* [What is expected]: Copy out every line of the records in which "calculated" can be found.

* [Source data]:
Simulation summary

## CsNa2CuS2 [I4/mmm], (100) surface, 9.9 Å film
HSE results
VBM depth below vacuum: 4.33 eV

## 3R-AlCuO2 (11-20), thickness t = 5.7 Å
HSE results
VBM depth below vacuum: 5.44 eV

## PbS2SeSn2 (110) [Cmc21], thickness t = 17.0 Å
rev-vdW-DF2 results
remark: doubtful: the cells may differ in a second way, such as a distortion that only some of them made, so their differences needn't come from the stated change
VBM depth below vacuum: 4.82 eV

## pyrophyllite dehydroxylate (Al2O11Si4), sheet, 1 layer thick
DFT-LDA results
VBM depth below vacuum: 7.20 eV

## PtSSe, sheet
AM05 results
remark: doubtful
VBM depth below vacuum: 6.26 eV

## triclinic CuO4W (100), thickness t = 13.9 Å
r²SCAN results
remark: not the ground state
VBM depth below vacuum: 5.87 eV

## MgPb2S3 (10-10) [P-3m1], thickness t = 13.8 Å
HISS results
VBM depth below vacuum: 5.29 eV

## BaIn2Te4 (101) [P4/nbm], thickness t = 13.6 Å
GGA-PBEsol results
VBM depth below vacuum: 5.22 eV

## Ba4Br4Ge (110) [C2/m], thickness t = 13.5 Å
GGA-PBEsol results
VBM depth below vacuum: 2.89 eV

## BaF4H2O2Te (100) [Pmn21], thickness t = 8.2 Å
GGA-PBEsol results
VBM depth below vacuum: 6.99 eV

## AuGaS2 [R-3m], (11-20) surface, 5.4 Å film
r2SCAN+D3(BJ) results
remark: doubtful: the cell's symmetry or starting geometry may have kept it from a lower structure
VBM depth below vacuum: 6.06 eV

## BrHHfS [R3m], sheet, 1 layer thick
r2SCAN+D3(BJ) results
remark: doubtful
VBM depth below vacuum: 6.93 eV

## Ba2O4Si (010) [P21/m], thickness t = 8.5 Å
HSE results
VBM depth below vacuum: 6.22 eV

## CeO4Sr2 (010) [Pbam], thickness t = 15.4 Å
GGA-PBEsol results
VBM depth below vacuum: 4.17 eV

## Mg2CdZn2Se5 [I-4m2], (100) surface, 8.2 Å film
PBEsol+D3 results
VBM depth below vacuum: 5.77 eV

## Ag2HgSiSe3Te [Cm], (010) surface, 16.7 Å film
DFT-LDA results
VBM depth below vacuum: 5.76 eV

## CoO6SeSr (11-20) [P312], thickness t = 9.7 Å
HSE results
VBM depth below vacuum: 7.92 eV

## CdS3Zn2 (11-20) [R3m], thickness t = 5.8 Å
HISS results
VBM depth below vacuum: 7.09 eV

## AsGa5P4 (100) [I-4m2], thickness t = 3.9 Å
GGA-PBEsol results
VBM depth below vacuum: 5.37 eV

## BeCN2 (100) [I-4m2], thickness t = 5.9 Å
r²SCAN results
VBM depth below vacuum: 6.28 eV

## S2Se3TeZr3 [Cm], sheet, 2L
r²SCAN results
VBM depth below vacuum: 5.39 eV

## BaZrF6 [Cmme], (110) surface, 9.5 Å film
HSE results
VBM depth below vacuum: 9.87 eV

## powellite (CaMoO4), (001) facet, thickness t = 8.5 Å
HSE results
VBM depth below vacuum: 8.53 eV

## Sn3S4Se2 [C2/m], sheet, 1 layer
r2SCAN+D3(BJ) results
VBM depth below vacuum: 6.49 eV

* * *

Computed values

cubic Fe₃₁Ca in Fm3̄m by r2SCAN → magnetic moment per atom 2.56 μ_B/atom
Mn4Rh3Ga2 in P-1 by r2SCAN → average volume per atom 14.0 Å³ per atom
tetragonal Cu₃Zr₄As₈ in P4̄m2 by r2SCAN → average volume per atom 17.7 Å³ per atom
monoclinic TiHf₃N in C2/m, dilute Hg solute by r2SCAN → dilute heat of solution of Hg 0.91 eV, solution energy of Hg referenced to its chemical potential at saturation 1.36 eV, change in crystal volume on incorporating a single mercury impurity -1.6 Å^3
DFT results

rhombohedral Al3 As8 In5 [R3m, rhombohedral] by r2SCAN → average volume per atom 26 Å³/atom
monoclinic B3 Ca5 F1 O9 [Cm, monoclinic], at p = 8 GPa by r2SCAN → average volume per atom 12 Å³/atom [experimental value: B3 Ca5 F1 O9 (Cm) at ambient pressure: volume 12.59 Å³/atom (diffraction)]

...

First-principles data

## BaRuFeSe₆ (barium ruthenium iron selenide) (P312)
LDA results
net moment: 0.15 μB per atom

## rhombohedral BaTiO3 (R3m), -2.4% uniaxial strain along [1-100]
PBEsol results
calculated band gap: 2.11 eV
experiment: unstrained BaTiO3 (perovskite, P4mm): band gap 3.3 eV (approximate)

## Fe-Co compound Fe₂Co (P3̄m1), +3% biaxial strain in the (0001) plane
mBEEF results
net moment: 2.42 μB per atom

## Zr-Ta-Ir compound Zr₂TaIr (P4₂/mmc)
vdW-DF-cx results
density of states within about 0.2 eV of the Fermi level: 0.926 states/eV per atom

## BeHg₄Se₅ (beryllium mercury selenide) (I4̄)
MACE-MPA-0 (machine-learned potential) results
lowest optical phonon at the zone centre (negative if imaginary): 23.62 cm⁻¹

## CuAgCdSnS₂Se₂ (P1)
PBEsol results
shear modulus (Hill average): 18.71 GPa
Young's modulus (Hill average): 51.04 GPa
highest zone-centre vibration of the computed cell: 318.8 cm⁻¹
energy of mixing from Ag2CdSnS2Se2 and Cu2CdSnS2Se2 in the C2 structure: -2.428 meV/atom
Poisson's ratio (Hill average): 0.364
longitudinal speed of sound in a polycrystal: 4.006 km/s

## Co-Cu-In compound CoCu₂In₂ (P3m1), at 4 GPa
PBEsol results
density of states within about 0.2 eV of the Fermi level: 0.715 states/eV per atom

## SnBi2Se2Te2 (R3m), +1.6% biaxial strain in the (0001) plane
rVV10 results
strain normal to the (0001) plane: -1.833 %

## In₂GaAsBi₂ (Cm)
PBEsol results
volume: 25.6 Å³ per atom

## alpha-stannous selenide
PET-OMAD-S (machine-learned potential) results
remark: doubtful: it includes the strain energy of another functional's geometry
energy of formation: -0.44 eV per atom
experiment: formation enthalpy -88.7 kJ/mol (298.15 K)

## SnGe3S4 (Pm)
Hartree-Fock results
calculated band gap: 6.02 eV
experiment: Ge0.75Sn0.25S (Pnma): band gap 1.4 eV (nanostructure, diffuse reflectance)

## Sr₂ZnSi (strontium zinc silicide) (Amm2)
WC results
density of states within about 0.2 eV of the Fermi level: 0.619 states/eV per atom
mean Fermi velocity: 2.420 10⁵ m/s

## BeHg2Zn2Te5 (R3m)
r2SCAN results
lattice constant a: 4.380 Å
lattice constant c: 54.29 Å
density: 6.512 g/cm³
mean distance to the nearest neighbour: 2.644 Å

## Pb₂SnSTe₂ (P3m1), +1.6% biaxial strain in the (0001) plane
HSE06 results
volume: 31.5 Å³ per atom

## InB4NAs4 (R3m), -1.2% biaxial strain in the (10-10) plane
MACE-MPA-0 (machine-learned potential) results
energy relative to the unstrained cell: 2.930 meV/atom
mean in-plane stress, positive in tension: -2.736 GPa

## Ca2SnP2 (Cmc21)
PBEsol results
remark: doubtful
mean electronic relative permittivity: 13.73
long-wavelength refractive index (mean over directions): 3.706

* [Solution to this exercise]:
calculated band gap: 2.11 eV
calculated band gap: 6.02 eV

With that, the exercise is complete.